Work request: In the monitoring configuration text below, explain what the metric "redquanta_request_duration_seconds" records and how its observations are grouped.

Provided text:
+++
Alertmanager Configuration¶
# alertmanager.yml
global:
smtp_smarthost: 'localhost:587'
smtp_from: 'alerts@redquanta.com'
route:
group_by: ['alertname']
group_wait: 10s
group_interval: 10s
repeat_interval: 1h
receiver: 'web.hook'
receivers:
- name: 'web.hook'
email_configs:
- to: 'admin@redquanta.com'
subject: 'RedQuanta Alert: {{ .GroupLabels.alertname }}'
body: |
{{ range .Alerts }}
Alert: {{ .Annotations.summary }}
Description: {{ .Annotations.description }}
{{ end }}
slack_configs:
- api_url: 'YOUR_SLACK_WEBHOOK_URL'
channel: '#alerts'
title: 'RedQuanta Alert'
text: '{{ range .Alerts }}{{ .Annotations.summary }}{{ end }}'
Performance Monitoring¶
APM Integration¶
// apm.ts
import apm from 'elastic-apm-node';
const apmAgent = apm.start({
serviceName: 'redquanta-mcp',
secretToken: process.env.ELASTIC_APM_SECRET_TOKEN,
serverUrl: process.env.ELASTIC_APM_SERVER_URL,
environment: process.env.NODE_ENV,
captureBody: 'errors'
});
export { apmAgent };
Custom Metrics¶
// metrics.ts
import { register, Counter, Histogram, Gauge } from 'prom-client';
export const httpRequestsTotal = new Counter({
name: 'redquanta_requests_total',
help: 'Total number of HTTP requests',
labelNames: ['method', 'status', 'endpoint']
});
export const httpRequestDuration = new Histogram({
name: 'redquanta_request_duration_seconds',
help: 'Duration of HTTP requests in seconds',
labelNames: ['method', 'endpoint'],
buckets: [0.1, 0.5, 1, 2, 5, 10]
});
export const activeConnections = new Gauge({
name: 'redquanta_active_connections',
help: 'Number of active connections'
});
register.registerMetric(httpRequestsTotal);
register.registerMetric(httpRequestDuration);
register.registerMetric(activeConnections);
Docker Compose Monitoring Stack¶
version: '3.8'
services:
redquanta-mcp:
image: redquanta/mcp:latest
ports:
- "5891:5891"
+++
Data shown:
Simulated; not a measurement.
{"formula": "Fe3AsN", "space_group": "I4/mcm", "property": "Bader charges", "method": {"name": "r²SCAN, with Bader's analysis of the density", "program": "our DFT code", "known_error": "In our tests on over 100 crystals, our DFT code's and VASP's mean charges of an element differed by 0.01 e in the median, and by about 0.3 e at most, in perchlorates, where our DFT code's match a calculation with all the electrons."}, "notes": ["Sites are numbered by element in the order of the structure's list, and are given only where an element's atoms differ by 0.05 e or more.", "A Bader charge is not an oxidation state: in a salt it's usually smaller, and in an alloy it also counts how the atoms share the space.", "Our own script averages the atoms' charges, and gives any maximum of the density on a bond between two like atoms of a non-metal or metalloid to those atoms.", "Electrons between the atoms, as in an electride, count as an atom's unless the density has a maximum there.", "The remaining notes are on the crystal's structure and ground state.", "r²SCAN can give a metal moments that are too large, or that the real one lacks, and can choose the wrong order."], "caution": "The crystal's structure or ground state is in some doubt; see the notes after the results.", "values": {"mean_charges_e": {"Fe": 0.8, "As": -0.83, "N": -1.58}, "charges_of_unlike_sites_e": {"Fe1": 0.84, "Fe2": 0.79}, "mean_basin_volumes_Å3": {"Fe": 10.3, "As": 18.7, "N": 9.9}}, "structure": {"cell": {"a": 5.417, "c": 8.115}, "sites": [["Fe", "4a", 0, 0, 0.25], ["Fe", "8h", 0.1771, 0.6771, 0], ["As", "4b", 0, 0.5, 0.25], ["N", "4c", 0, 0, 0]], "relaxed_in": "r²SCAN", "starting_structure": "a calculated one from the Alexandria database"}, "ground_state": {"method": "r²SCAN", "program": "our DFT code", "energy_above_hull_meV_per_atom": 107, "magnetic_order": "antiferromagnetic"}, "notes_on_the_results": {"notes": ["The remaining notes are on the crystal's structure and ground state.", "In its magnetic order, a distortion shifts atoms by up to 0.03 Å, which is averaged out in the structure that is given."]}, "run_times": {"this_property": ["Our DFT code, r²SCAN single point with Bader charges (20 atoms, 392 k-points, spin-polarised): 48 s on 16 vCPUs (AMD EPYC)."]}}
+++
Response box: The metric records the duration of HTTP requests in seconds. It is a histogram labeled by method and endpoint, and it sorts observations into buckets of 0.1, 0.5, 1, 2, 5 and 10 seconds.